07-31-2013 01:28 AM
Here's pretty much the breakdown financially.
Annual salary: 65k
Revolving accounts: Four total, one CC 14 months old, the other three under a year, total limit of $4850 with roughly 12% utilization
Credit score: Walmart TU for July was 724
Mortgage: Just closed on a house the 18th of this month for $58,300 with a USDA loan, $377 a month with taxes and insurance.
Looking at a back end DTI of 10% or less, but the short credit history worries me about getting a good APR on a auto loan. Mortgage won't be on the CR yet, don't know how that affects everything. Car in question would be a Hyundai Elantra, about $18.5k including all taxes/fees and a loan of $16.5k after $2000 down. This if factoring in a rebate by using dealer's 2.9% APR.

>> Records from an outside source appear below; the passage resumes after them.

Computed values

formula & symmetry & case & method & remark & result & experimental value \\
\hline
isolated Li⁰–Sr⁰ atom pair & - & lowest-lying state found, unrestricted orbitals & scalar-relativistic r2SCAN & - & net number of unpaired electrons at 0.8 Å 3; net number of unpaired electrons at 0.9 Å 3; net number of unpaired electrons at 1 Å 3; net number of unpaired electrons at 1.1 Å 3; net number of unpaired electrons at 1.2 Å 3; net number of unpaired electrons at 1.3 Å 3 & - \\
isolated HfO$_2$(111) slab of 8 cation planes constructed from the rhombohedral R3 phase & - & 5.1 × 5.1 × 5.1 Å cell setting, bare surfaces identified by the as-cleaved polarization direction & r2SCAN+rVV10 & this method missed its lab check; the film left that phase as it relaxed, and what it became depends on the search & deviation of the cation interplanar spacing d_7,8 from its bulk value (planes indexed from the surface with positive polarization charge) -1.3 % & - \\
combined attack of H$_3$PO$_4$ and H$_3$O⁺ on a Si(OSiH$_3$)F$_2$-OSiH$_3$ cluster representing SiO$_2$ with Si–O bond rupture in aqueous medium & - & associative route in 1 M pre-associated etchant with 3 extra explicit solvent waters & PBE0-D3(BJ)/SMD//B3LYP-D4 & this method missed its lab check; in ωB97M-V/SMD it lies below a neighboring minimum, so is no barrier from that side & G(TS1) − G(separated reactants) for Si–O formation at 25 °C 58.3 kJ/mol; G$_{rel}$ of the 2nd TS (H transfer, 25 °C, reference: reactants at infinite separation) 43.3 kJ/mol & - \\
monoclinic HfO2(001) on amorphous SiO2 & - & Si atom (bonded to 4 O at 1.61 to 1.64 Å; 5.7 Å into the amorphous SiO2 from the interface) in a stack & HSE06 ΔSCF & atoms' shifts narrowly missed their lab check; one small model of the interface; the frozen core made Si's shifts 12% too large in test molecules & Si 2p core-electron binding energy shift (ΔCEBE), with the a-SiO$_2$ interior average set to zero 0.21 eV & - \\
hydrogenated amorphous silicon, with 10% H (modelled as H12Si108) & - & reaction Si-H + H2 → Si-H + H2 of one molecule with one Si-H bond, at one 1.49 Å bond picked as typical, with the attacked Si bonded to 1 H and 3 Si, and the leaving H to 1 Si, in the product & r2SCAN+rVV10 & a learned potential made the glass & Bader charge on the attacked Si atom 0.77 e; Bader charge q of the attacking H from the incoming molecule -0.62 e & - \\
MgCo$_6$Ge$_6$ & P6/mmm, #191 & r2SCAN-optimized geometry & HSE06 + Boltzmann transport with a constant mean free path & the same calculation in r2SCAN missed its lab check; so anisotropic that a polycrystal's value can lie far from the mean & ordinary Hall effect (OHE) coefficient in a weak a-axis magnetic field at 295 K (negative for electrons) 6.33 ×10⁻¹⁰ m³/C; low-field ordinary Hall coefficient R$_H$ at 295 K for B ∥ c -5.97 ×10⁻¹⁰ m³/C; directional mean of the ordinary Hall coefficient for ω$_{cτ}$ ≪ 1 at 295 K (R$_H$ < 0 for electrons) 2.23 ×10⁻¹⁰ m³/C & - \\
NiSi2 & Fm-3m & (310) surface & r2SCAN+rVV10//rev-vdW-DF2 & not checked against measurements & vacuum work function 4.9 eV & NiSi2 (Fm-3m): work function = 5.03 eV \\
zinc blende Al$_{0.83}$Sc$_{0.17}$N doped with 8.33% Ga on the cation sites & - & 0 GPa, Al$_{36}$Sc$_8$Ga$_4$N$_{48}$ quasirandom supercell, single configuration & r2SCAN+rVV10 & - & a 4.458 Å & - \\
the reaction Mo((CH3)3CN)(NH2)* → Mo(NH2)* + (CH3)3CN* on Mo/N-terminated β-Mo2N(001) & - & - & RPBE//rev-vdW-DF2 & the program warned about an electronic state & energy barrier for the surface reaction from the adsorbed initial state 1.71 eV & - \\
gas-phase dissociation InH2(NEtMe) → InH2 + NEtMe & - & - & ωB97M-V//ωB97X-D3(BJ) & not checked against measurements & bond dissociation energy at 0 K 2.67 eV & - \\
initially bare Ge(100), with buckled dimers (p(2×2)), after adsorbing 9.4 Br per nm² & - & removal of one surface atom as GeBr4(g), 1.28 nm² cell & r2SCAN+rVV10 & not checked against measurements; a rebuilt layer, which a real surface needn't reach; an upper bound & lowest removal energy found among the sites, with any ligands supplied by the surface 0.42 eV & - \\
aqueous cleavage of the In-O bond of In(OH)2(H2O)-OGa(OH)2(H2O) (a cluster model of an oxide of In, Ga, Zn or Sn, such as IGZO or ITO) by H3PO4 & - & 3 additional explicit waters, etchant concentration 1 mol/L, via initial coordination of the entering group to the metal & PBE0-D3(BJ)/SMD//B3LYP-D4 & this method missed its lab check; the change with temperature is unreliable; the metal has fewer neighbors than in many solids, so may react far more easily than its film; the metal may hold too few waters; ωB97M-V's barriers on metals are below measured ones; forms with a further bridge, which can be much lower, were left out & log10 of the pseudo-first-order Eyring rate constant per bond in s⁻¹ at 80 °C and 1 mol/L etchant 7.0; log10 of the pseudo-first-order Eyring rate constant per bond in s⁻¹ at 160 °C and 1 mol/L etchant 8.1 & - \\
clean Si(001)-2×1, strained by +3.0% in its plane & - & reaction C (adatom) + Si (top layer) → C (top layer) + Si (adatom) (an adatom's exchange into the top layer), 2.51 nm² cell & r2SCAN+rVV10 & not checked against measurements; a bare dimer is flat rather than buckled in some state; on this stretched face a flat dimer may be lower & Δ$_r$E -0.30 eV; reaction energy to the product at the most stable site found -0.35 eV & - \\
slab model of the orthorhombic Pca21 Hf$_{0.5}$Zr$_{0.5}$O$_2$ (010) surface (free-standing, 6 cation layers) & - & bare slab strained biaxially to +3%, with c as the polar axis and Hf planes alternating with Zr planes & r2SCAN+rVV10 & not checked against measurements & surface formation energy (mean of both faces, relative to the equally strained crystal) 2.0 J/m^2; excess energy over the strain-free bulk monoclinic polymorph (P21/c) 704.4 meV per cation; total energy of the uncleaved crystal at matching strain relative to that of undeformed monoclinic bulk (space group P21/c) 108.3 meV per cation; magnitude of the vacuum-level step across the film 0.00 eV & - \\
P at the Σ5 (001) twist grain boundary in bcc Mo & - & one solute atom per 0.99 nm² & RPBE & only its sign in r2SCAN was checked against measurements & free-surface minus interface segregation energy per solute atom (Rice-Wang, negative = embrittling), with the solute at its as-cleaved surface site -1.05 eV & - \\
amorphous InGaZnO4 & - & In atom (bonded to 5 O; to 6 O without the defect; 3.78 Å from the defect) at interstitial H (charge -1; as a hydroxyl; nearest metals Zn at 2.4 Å, Ga at 2.5 Å, Ga at 2.5 Å, In at 2.7 Å and Zn at 3.2 Å) & LAK on r2SCAN geometries & such values missed their lab check, which had only other elements; a learned potential made the glass; metals trap two of the electrons, and in HSE06 such forms are almost never as stable as charge +1; includes a lasting rearrangement of the glass; the sign means little, as η is near 1 & QCC C_Q for In-115 151 MHz & - \\
isolated He⁰–Xe⁰ atom pair & - & lowest potential curve found, separated-atom asymptote set to zero & scalar-relativistic r2SCAN & this method missed its lab check on noble gases' repulsion below 80 eV & interaction potential at an internuclear distance of 2.4 Å 0.456 eV; interaction potential at an internuclear distance of 2.6 Å 0.232 eV; interaction potential at an internuclear distance of 2.8 Å 0.116 eV; interaction potential at an internuclear distance of 3 Å 0.058 eV; interaction potential at an internuclear distance of 3.25 Å 0.024 eV & - \\
C on O's site in a stack of monoclinic HfO2(010) between TiN(001) electrodes & - & 9.3 Å from the electrode's outer plane at interface 1, in the monoclinic HfO2, at a site bonded to 3 Hf, 9.4×10¹³ per cm² & r2SCAN & one site in one model & charge state adopted at the electrode's Fermi energy -2 e; Bader charge transfer from defect to electrode, in electrons gained by the electrode -0.89; Bader partial charge of C -1.93 e; shortest interatomic distance from the C atom to a bonded neighbor, Hf 2.07 Å & - \\
single Au adatom on clean GaN(10$\bar{1}$0) & - & - & rev-vdW-DF2 & the same calculation in r2SCAN+rVV10 missed its lab check on metal adatoms & adsorption energy relative to the free atom (negative = bound) -1.998 eV & - \\
β-Si$_3$N$_4$ & P6$_3$/m, #176 & boron interstitial defect, q = +1, defect density 1×10²⁰ cm⁻³, without phonon-carrier scattering, orientational average & r2SCAN + T-matrix and Boltzmann transport & this method missed its lab check on dopants that give free carriers; the defect's scattering is probably a little low; this method makes the pure crystal's conductivity far too high & κ$_L$ (300 K, massless defect, IFC perturbation only) 108 W m⁻¹ K⁻¹ & - \\
layer of atomically adsorbed fluorine on the (131) face of C54 TiSi$_2$ terminated by Si and Ti (indexed with a < b < c) & - & 1.11 nm² surface supercell & rev-vdW-DF2 & - & surface work function at 0.9 adsorbates/nm² 4.88 eV; Bader net charge per adsorbed species (mean) at 0.9/nm² -0.65 e; surface work function at 3.6 adsorbates/nm² 5.86 eV; Bader net charge per adsorbed species (mean) at 3.6/nm² -0.68 e; surface work function at 5.4 adsorbates/nm² 6.07 eV; Bader net charge per adsorbed species (mean) at 5.4/nm² -0.73 e & - \\
α-cristobalite SiO$_2$(101) slab with single (Q3) silanols at a coverage of 4.9 nm⁻² & - & O atom (in Cl3H2Hf2O3; bonded to 2 Hf) of the adsorbed product of the step Hf-O-H* + HfCl4 → Hf-O-HfCl3* + HCl (earlier: HfCl4 binds at O-H and loses Cl as HCl, then H2O replaces the grafted group's Cl with OH, releasing HCl (three times)), surface coverage 0.61 nm⁻² & r2SCAN on r2SCAN+rVV10 geometries & the product may have lower forms & ground-state Bader charge of O -1.21 e; Bader charge on core-ionised O, counting the hole's positive charge -0.72 e; change in adsorbate Bader electron population from the ground state to the core-hole state (overestimates electron transfer) 0.14 & - \\
the gas-phase dissociative electron attachment e⁻ + AsH2(NHtBu) → AsH(NHtBu) + H⁻ & - & - & r2SCAN-D4//ωB97X-D3(BJ) & not checked against measurements & 0 K thermochemical limit for the reaction 2.05 eV & - \\
Si-doped antipolar orthorhombic Pbca Hf$_{0.5}$Zr$_{0.5}$O$_2$ with 6.25% of the cation sites occupied by Si & - & epitaxially strained to the (001) plane of the polar phase at 0% biaxial strain, in its own lowest-energy orientation, single Hf$_{15}$Zr$_{15}$Si$_2$O$_{64}$ SQS & HSE06 on r2SCAN+rVV10 geometries & not checked against measurements & calculated electronic band gap (counting any defect levels) 5.3 eV & - \\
| crystal | case | functional | remark | C 1s XPS peak position on a binding-energy scale zeroed at the adsorbate-free surface's vacuum level and calibrated with one measured line [eV] |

So how good is my chance at getting approved? Back end DTI would be 16%ish with an auto loan thrown in.
07-31-2013 04:15 AM
You will def. get a loan, it's just a question of what the interest rate will be. If you have a short credit history/no prior auto loans, you are usually looking at a couple of percentage points higher. Check local credit unions prior to going in, and then see if the dealer will match/beat the rate. Worst case scenario, you take a higher rate loan and refinance it after a year.
07-31-2013 04:32 PM
Yeah that's pretty much what I don't want to see happen. My wife and I have two older cars and one truck that are reliable, and don't HAVE to have a new car by any stretch. I have more than enough left over to buy a new car, but I'm probably inflexible to a fault as to what I'll pay which includes the APR. I would imagine waiting until my mortgage shows up on my credit report for X amount of months that a lower APR would be probable on a new car purchase.
08-01-2013 10:27 AM
As your mortgage gets about 6 months history behind it then you will be in great shape for whatever vehicle purchase you want to make. The lack of installment loan history is probably going to be your biggest problem at the moment. When you do decide to make a purchase then get prequalified with your bank or CU to have that interest rate "in your pocket" and simply challenge the dealer to beat it.